In the Kentucky Derby, he showed he could run in the mud in a crowded, 20-horse field. In the Preakness, he showed he could withstand the challenge of a top rival pressing him early and hold off others before the finish line — also in the mud.
For his next trick, he’ll need to show he can endure the grueling 1 1/2-mile Belmont in New York on June 9.
And it he does that, Justify will become horse racing the second Triple Crown winner in four years.
“If you’re a superior horse, you can do it,” trainer Bob Baffert said Sunday. “I’ve seen horses go a mile and a half and they never won again. It’s a weird, quirky race, but I don’t see why though he wouldn’t handle it.”
Had the Preakness been another tenth of a mile, a hard-charging Bravazo might’ve passed Justify and ended the Triple Crown bid on Saturday.
Bravazo will go to the Belmont where Justify will have plenty of familiar challenges — and a fresh ones — standing in the way of becoming the 13th horse to win the Triple Crown.
In addition to Bravazo, Kentucky Derby horses Hofburg, Vino Rosso and Free Drop Billy and Preakness horse Tenfold are among those likely to challenge Justify in what’s considered the most difficult race on the Triple Crown trail.

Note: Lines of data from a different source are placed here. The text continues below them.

Output of a DFT surrogate for materials that may not exist.

[ML-DFT-r2SCAN] K8AuIn11 in R-3c: incompressibility = 15 GPa
[ML-PBE0] Ba5(AlO3)3Br in #20: estimated bandgap energy = 6.1 eV
[ML-r2SCAN+U] Sm2TaWO6 in P21/c (remark: without LO-TO splitting): highest Γ-point phonon frequency = 691 1/cm
[ML-DFT-PBEsol] MgGeSb2 in #122, (110) surface plane: surface energy = 0.5 J/m²
[ML-r2SCAN+U] Na2Li4Ti3Cu3O12 in #6 (remark: without LO-TO splitting): highest Γ-point phonon frequency = 748 1/cm
[ML-r2SCAN+rVV10] amorphous Si0.63Te0.32As0.05 (remark: a learned potential made the glass): volumetric mass density = 3.7 g/cm³
[ML-HSE06+SOC] AlAs1−xPx (x = 0.5)/GaAs1−xPx (x = 0.4375) heterojunction grown on GaSb(001) (remark: this method failed a lab check): valence band lineup (first layer measured from the second layer) = -0.5 eV
[ML-r2SCAN+rVV10 with HSE06 band edges] tetragonal SmSF(001)/zircon-type ZrSiO4(100) stack (remark: 4f levels left out): valence band lineup (film measured from the substrate) = 2.2 eV
[ML-r2SCAN+rVV10] YSc2HfS6 in #139: modulus of rigidity (G) = 48 GPa
[ML-r2SCAN with HSE06's shift] amorphous Ta77Sc23 oxide (remark: a learned potential made the glass; this method failed a lab check): estimated optical band gap (Tauc) = 4.7 eV
[ML-r2SCAN+rVV10] amorphous Ti0.56Ba0.44Ox (remark: a learned potential made the glass): volumetric mass density = 4.6 g/cm³
[ML-DFT-HSE06] NiSc2O4 in #91, (110) surface plane, from the bulk band edges: valence band maximum below the vacuum level = 6.0 eV
[ML-DFT-r2SCAN] Mg2SeS in #62, (100) surface plane: valence band maximum below the vacuum level = 6.2 eV
[ML-DFT-r2SCAN] Ni5Au in #65, (151) surface plane: electron work function = 4.7 eV
[ML-DFT-r2SCAN] Ti2RuO6 in #136, Ru–Ti antisite pair, charge: 0: antisite pair formation energy (nearby sites) = -0.2 eV
[ML-HSE06+SOC] GaAs0.5Sb0.5/In0.5Al0.5P on GaP0.75Sb0.25(001) (remark: this method failed a lab check): valence band lineup (first layer measured from the second layer) = 1.4 eV
[ML-DFT-r2SCAN] Ag2Cu3Se7 in #10: ħω_p = 3.2 eV
[ML-r2SCAN0] Li2Ta4O11 in #167: optical dielectric constant = 4.2
[ML-DFT-r2SCAN] Fr2NaAl3F12 in #166: modulus of rigidity (G) = 31 GPa
[ML-r2SCAN+rVV10 with HSE06 band edges] trigonal SrMg2N2(0001)/orthorhombic InVO4(010) stack: valence band lineup (film measured from the substrate) = 3.0 eV
[ML-DFT-r2SCAN] PbCu3TeO7 in #62: estimated bandgap energy = 0.8 eV
[ML-r2SCAN with HSE06's shift] amorphous Sc53Mo47 oxynitride with 50% N (remark: a learned potential made the glass; this method failed a lab check): estimated optical band gap (Tauc) = 3.0 eV
[ML-r2SCAN+rVV10] Ru(10-11) contact to ML arsenene: unrelaxed W_sep = 2.9 J/m²
[an ML model of a dielectric-dependent hybrid+SOC] LaAlxIn1−xO3 (x = 0.75)/PbTiO3 heterojunction grown on Ba0.5Ca0.5TiO3(001) (remark: this method failed a lab check): conduction band lineup (second layer measured from the first layer) = -2.7 eV
[ML-r2SCAN+rVV10] bismuth in #166, single arsenic impurity atom: heat of solution with respect to the pure elemental solute = 0.3 eV
[ML-DFT-HSE06] Pd2Ge in P4/nmm: estimated bandgap energy = 0.0 eV
[ML-r2SCANh] K4Ti3CoO9 in #70: static dielectric constant κ = 14
[ML-r2SCAN and PBEsol+U] HfMn4V7O16 in #12: static dielectric constant κ = 16
[ML-r2SCAN+rVV10 with HSE06 band edges] CuSbS3 in R-3, N on S's site (remark: further charges may be stable): (-1/0) acceptor level above the valence band = 0.4 eV
[ML-r2SCAN+rVV10] tetragonal WO3(001) with a hexagonal Mg(10-10) overlayer (remark: this method failed a lab check): ideal work of separation (W_sep) = 2.3 J/m²
[ML-r2SCAN+rVV10] amorphous BNH (atomic ratio B:N:H = 14:63:23, 2.402 g/cm3) (remark: a learned potential made the glass): modulus of elasticity in tension = 227 GPa
[ML-r2SCAN+rVV10] Cd5Te4S in I-4m2: average LTC at 300 K excluding isotope scattering, from r2SCAN Boltzmann transport calculations = 2.9 W/(m K)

Estimates, from a fitted model

Columns: ML-estimated highest optical phonon frequency [cm^-1]; ML-estimated Debye characteristic temperature [K]; ML-estimated bulk modulus [GPa]; ML-estimated formation enthalpy [eV/atom]; ML-estimated total thermal conductivity [W/(m K)]
Sr2Li9Mn4BrN8 821 464 70 -0.75 2.8
Ho3TeRh3O11 702 396 175 -2.3 2.5
YbAs3F6O6 974 297 38.3 -2.3 2.9
TlBr1.8F1.2 382 118 18.4 -1.1 0.48
LiYV4O12 987 425 77 -2.6 2.9
AgCY 729 331 110 -0.29 4.6
Ia-3 Al0.1In1.9O3 675 429 182 -2.0 8
R3m W0.08Nb0.92S2 422 309 61 -1.2 7.3
Cs2SrAs2O7 898 260 38.0 -2.2 1.2
Ba2CuWS6 452 234 47.0 -1.4 0.73
ZnSn3P2Se7 392 181 27.8 -0.34 0.72
LaTlGe 189 229 61 -0.60 1.7
PdNbO2 701 364 181 -1.9 20
NiGeO3 744 607 203 -1.7 10
Na2Zn2S0.6O2.4 616 387 64 -1.6 2.5
Mg2AlVN4 889 705 139 -1.2 12
Sb4O4 561 255 37.7 -1.2 3.5
Hf0.39Zr0.61CO4 1522 531 167 -2.7 6.5
Fe0.74Ni0.26As2 336 449 137 -0.27 5.7
BaTi3PbS9 428 264 43.9 -1.4 0.58
Br6GaI 304 115 8.6 -0.55 0.66
K2IrI6 191 106 14.4 -0.8 0.68
Rb2PdBr4 241 131 12.1 -1.4 1.0
Sr2NiTeSe6 250 197 43.2 -1.0 1.2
{"formula": "La5Ta2Be10Nb3N20", "sg": "Pmn21", "case": "N vacancy", "xc": "ML-r²SCAN with HSE06 band edges", "remark": "further charges may be stable", "transition level above valence band (+1/0) [eV]": 2.43}
{"formula": "scheelite-type RbIO4", "case": "Rb_i", "xc": "ML-DD-RSH-CAM", "remark": "further charges may be stable", "transition level above valence band (+1/0) [eV]": 6.13}
{"formula": "orthorhombic Ge2ON2", "sg": "Cmc2_1, #36", "case": "S_N", "xc": "ML-DFT-HSE06", "remark": "further charges may be stable", "transition level above valence band (+1/0) [eV]": 3.70}
{"formula": "Li2O", "sg": "Fddd", "case": "O vacancy", "xc": "ML-r²SCAN with HSE06 band edges", "remark": "further charges may be stable", "transition level above valence band (+1/0) [eV]": 3.42}
{"formula": "triclinic La4Ti3O12", "sg": "P1, #1", "case": "Cl_O", "xc": "ML-r²SCAN with HSE06 band edges", "remark": "further charges may be stable", "transition level above valence band (+1/0) [eV]": 3.70}
{"formula": "rhombohedral Sr6MgHf(BO3)6", "sg": "R-3, #148", "case": "N_O", "xc": "ML-DFT-HSE06", "remark": "further charges may be stable", "transition level above valence band (+1/0) [eV]": 0.76}
{"formula": "CdGeN2", "sg": "I-42d", "case": "Cr on Ge's site", "xc": "ML-DD-RSH-CAM", "remark": "further charges may be stable", "transition level above valence band (+1/0) [eV]": 1.16}
{"formula": "monoclinic In6S7", "sg": "P2_1/m, #11", "case": "Cl_S", "xc": "ML-DFT-HSE06", "remark": "further charges may be stable", "transition level above valence band (+1/0) [eV]": 0.73}
{"formula": "RbCr5S8", "sg": "C2/m", "case": "S on Cr's site", "xc": "ML-r²SCAN+rVV10 with HSE06 band edges", "remark": "further charges may be stable", "transition level above valence band (+1/0) [eV]": 0.67}
{"formula": "monoclinic Ba2CaAl2P4", "sg": "C2/m, #12", "case": "Li_Al", "xc": "ML-DFT-HSE06", "remark": "further charges may be stable", "transition level above valence band (+1/0) [eV]": 0.04}
{"formula": "As2O5", "sg": "P41212", "case": "Ge on As's site", "xc": "ML-r²SCAN with HSE06 band edges", "remark": "further charges may be stable", "transition level above valence band (+1/0) [eV]": 0.60}
{"formula": "YZn3N3", "sg": "P63/mmc", "case": "Mg on Y's site", "xc": "ML-DFT-HSE06", "remark": "further charges may be stable", "transition level above valence band (+1/0) [eV]": 0.01}
{"formula": "rhombohedral Mg3In2SiAs5P", "sg": "R-3, #148", "case": "In_Mg", "xc": "ML-r²SCAN with HSE06 band edges", "remark": "further charges may be stable", "transition level above valence band (+1/0) [eV]": 1.36}
{"formula": "tetragonal Ba2TeF2", "sg": "I4/mmm, #139", "case": "F_Te", "xc": "ML-r²SCAN with HSE06 band edges", "remark": "further charges may be stable", "transition level above valence band (+1/0) [eV]": 2.30}
{"formula": "Sr6SeS5", "sg": "C2/m", "case": "Si on Sr's site", "xc": "ML-DFT-HSE06", "remark": "further charges may be stable", "transition level above valence band (+1/0) [eV]": 1.62}
{"formula": "hexagonal ordered Ba0.75Sr0.25O", "sg": "P6_3mc, #186", "case": "O_i", "xc": "ML-DFT-HSE06", "remark": "further charges may be stable", "transition level above valence band (+1/0) [eV]": 0.21}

Estimates, from a fitted model

For each compound: ML-estimated hardness [gigapascals]; ML-estimated volume per atom V₀ [Å³/atom]; ML-estimated Debye temperature [K]; ML-estimated thermal conductivity [W/(m K)]; ML-estimated formation enthalpy [eV/atom]
LiBCd$_3$: 2.81 17.1 250 27.5 -0.03
TbFeB$_4$: 19.6 9.7 730 19.4 -0.62
tetragonal Si$_{0.7515}$Fe$_{0.2505}$Ni$_{0.993}$Cu$_{0.004}$Co$_{0.002}$ [P4/mmm]: 6.8 11.3 450 16.2 -0.46
Pb0.76Zn0.24: 0.60 27 110 18.5 0.02
HfPtTa: 6.7 18.0 250 9.2 -0.73
LaMnBe$_5$O$_{10}$: 9.5 10.1 590 4.75 -2.73
Ti0.58Ta0.42C: 31.7 10.6 710 37.6 -0.94
SrCu$_3$Ge$_4$O$_{12}$: 13.1 9.8 640 5.1 -1.79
Learned estimates of DFT results for known or invented materials (not first-principles results):

monoclinic Al₂Sc₁₂Zr₃Mg₃N₂₄ [C2/m, No. 12]
functional: ML-r2SCAN
K0: 182 GPa

monoclinic Mg₄SiB₄PRh₁₀ [Pm, No. 6], neutral magnesium vacancy defect, under magnesium-rich conditions
functional: ML-r2SCAN
formation energy E_f: 2.32 eV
{"formula": "Ca2Si9S20", "sg": "No. 121", "case": "(100) surface", "xc": "ML-r2SCAN", "ionisation energy [eV]": 6.28}
{"formula": "Sr3CoTi2O9", "sg": "P-3m1", "case": "(10-11) surface", "xc": "ML-r²SCAN+rVV10", "ionisation energy [eV]": 5.42}
{"formula": "CaTiTeO6", "sg": "No. 163", "case": "(11-23) surface", "xc": "ML-r2SCAN", "ionisation energy [eV]": 7.15}
{"formula": "Zn3SiGeO7", "sg": "No. 4", "case": "(101) surface", "xc": "ML-r2SCAN", "ionisation energy [eV]": 7.21}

Properties predicted by machine learning for known or invented materials (not calculations):

According to ML-r²SCAN, Au3BaCa2 in P4/mmm has an estimated bandgap of 0.00 eV.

Output of a DFT surrogate for possibly hypothetical materials.

1. orthorhombic Bi2SiO5 (100) covered by hexagonal NbN (10-11): ML-r2SCAN+rVV10 with HSE06 band edges (remark: this method failed a lab check) electron barrier 1.08 eV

| formula | space group | theory | optical reflectivity R at 633 nm [%] |
|---|---|---|---|
| trigonal Cl3AuNb2 | #164 | ML-r²SCAN+rVV10 | 37.9 |
| tetragonal Tb8Be4Ga21Si3 | #115 | ML-DFT-r2SCAN | 61.8 |
| tetragonal Nb2VIr9 | #123 | ML-DFT-r2SCAN | 62.5 |
| SrZrNi2As2 | P-3m1 | ML-DFT-r2SCAN | 43.7 |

# Output of a DFT surrogate for known or invented materials

Formula; Symmetry; Method; γ_surf [J/m2]
hexagonal MnSc2Si2 (10-10); P-6; ML-r²SCAN; 1.73
α-CaO8P2Zn2 (100); -; ML-r²SCAN; 0.56
monoclinic Al2C3N6 (010); C2/m; ML-r²SCAN; 0.50
trigonal Cu3Ni6Si12Zr4 (11-20); P3m1; ML-r²SCAN; 1.69
tetragonal Nb2OS2 (001); I4/mmm; ML-r2SCAN+rVV10; 0.26
cubic AuCu4Nd (100); F-43m; ML-r²SCAN; 1.38
orthorhombic perovskite O3SrZr (110); Pnma; ML-r²SCAN; 1.31
orthorhombic B11Co8 (100); Imm2; ML-r²SCAN; 2.20
monoclinic Ga4O8Ti (001); C2/m; ML-r²SCAN; 1.07
tetragonal Mg4Sr3 (107); I4/mmm; ML-r²SCAN; 0.55
tetragonal AsPbPd5 (111); P4/mmm; ML-r²SCAN; 1.08
orthorhombic AlGdGeOSc (010); Pmn2_1; ML-r2SCAN+rVV10; 1.28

Bravazo is “a tough little horse, and I think his pedigree will let him run that far,” trainer D. Wayne Lukas said. “So, we’ll take him on and see what happens.”
Justify’s run in the Kentucky Derby was convincing enough to scare off a few opposing owners and trainers from the Preakness. Given the fatigue of difficult races two weeks apart, they could see Justify as beatable at the Belmont.
Baffert, who had three near-misses with Silver Charm, Real Quiet and War Emblem before American Pharoah broke the 37-year Triple Crown drought in 2015, said Justify is built to power through the fatigue caused by running on the slop twice against high-caliber competition.
“You do hate to keep running on these wet tracks because it does take a little bit out of them,” Baffert said before Justify flew back to Louisville, Kentucky, for some rest and more training. “It can be tough. It’s not as tough on him because he’s a big horse. He can handle it. He was blowing pretty good, he got a good blow out of (the Preakness), but he wasn’t as tired as we thought he was.”
As gassed as Justify looked at the wire in the Preakness, jockey Mike Smith is convinced the undefeated colt could have run longer and picked up the pace if asked.
Finishing a half-length ahead of Bravazo made it by far Justify’s closest victory of his five, but it counts just the same.
“Although he got tired (Saturday), he was also looking around a bit at the end,” Smith said. “I certainly could have got after him a whole lot more a lot earlier and made him do a little more, as well.”